Words of the Day: nepotism, simony, barratry
Monday, 18 November 2002
With his wife, brother and son all holding ecclesiastical offices, allegations of nepotism have been raised against the Anglican Archbishop of Sydney, Dr Peter Jensen. Responding to these allegations on AM this morning, Dr Jensen told Philippa McDonald that accusations of nepotism would not be made by those who
know what nepotism means, which means providing ecclesiastical preferrment for money and so forth and so on.
This prompted me to haul out the Macquarie once again where I found the following definitions:
nepotism: patronage bestowed in consideration of family relationship and not of merit.

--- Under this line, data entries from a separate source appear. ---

{"compound": "tetragonal WSrO4(001) slab", "system": "slab thickness = 5.9 Å", "method": "DFT (PBEsol)", "ionization potential (IP) [eV]": 7.05}
{"compound": "GaIn5S6", "system": "Ge substituting for In (Ge(In)) (site 2 of 3) in a sheet, 1 out of 15", "method": "DFT (PBEsol)", "length of lattice vector a [Å]": 6.585, "height difference Δz between the highest and lowest atoms [Å]": 5.077, "mean dopant-site bond length (CN = 4) [Å]": 2.460, "change in the in-plane area per atom [%]": 0.195}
Computed values

With LAK on r2SCAN geometries, we obtain for a Zn atom (bonded to 5 O; 3.40 Å from the defect) at interstitial H (charge -1; as H on metal; nearest metals Ga at 1.6 Å, Zn at 1.8 Å, Ga at 2.9 Å, In at 3.0 Å and Ga at 3.2 Å) in InGaZnO4 in the amorphous state (remark: such values missed their lab check; a learned potential made the glass; usually not the lowest form at this charge; the sign means little, as η is near 1) a QCC C_Q for Zn-67 of 15.8 MHz. Calculations on a Zn atom (bonded to 4 O at 1.89 to 2.02 Å) in amorphous In-Ga-Zn oxide (In:Ga:Zn = 1:3:2) (defect-free, quenched sample 4) with HSE06 on r2SCAN geometries (remark: such values missed their lab check; a learned potential made the glass) yield a QCC C_Q for Zn-67 of -24.7 MHz.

Computed values

## Ca2Ni2Ge3 in #63
r²SCAN results
average Ca Bader charge: 1.34 e
average Ni Bader charge: -0.29 e
average Ge Bader charge: -0.70 e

simony: 1. making profit out of sacred things. 2. the sin of buying or selling ecclesiastical preferments, benefices, etc.

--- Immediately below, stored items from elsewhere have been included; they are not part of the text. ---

DFT results

Ge2 Mg1 Th1 (space group No. 139)
functional: r²SCAN
6d-projected electron count per Th site in the occupied bands: 2.8
normalized first moment of the occupied Th 6d projected density of states about EF: -2.76 eV
5f-projected electron count per Th site in the occupied bands: 0.5
normalized first moment of the occupied Th 5f projected density of states about EF: -1.45 eV
4s-projected electron count per Ge site in the occupied bands: 1.4
normalized first moment of the occupied Ge 4s projected density of states about EF: -8.22 eV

I couldn't find a definition of barratry, but I gathered from reading Dante's Inferno a while back that it was to civil office what simony is to ecclesiastical office. Of course the notion of barratry is rather old-hat in our present day and age and it's generally accepted, for example, that when private corporations make donations to political parties it's a normal part of the democratic process. Obviously, there's nothing untoward in Australian corporations which trade in the UK donating money to the British Conservative Party, or in English corporations providing the same support to the Conservative Pasrty here. As Ron Walker, former treasurer of the Liberal Party pointed out in his interview on AM this morning, it's perfectly normal for the Conservative Parties in the two countries to help each other out by raising donations of this kind and it's been going on since the Churchill/Menzies years. Which makes me wonder why I raised the subject of barratry at all, now that I think about it.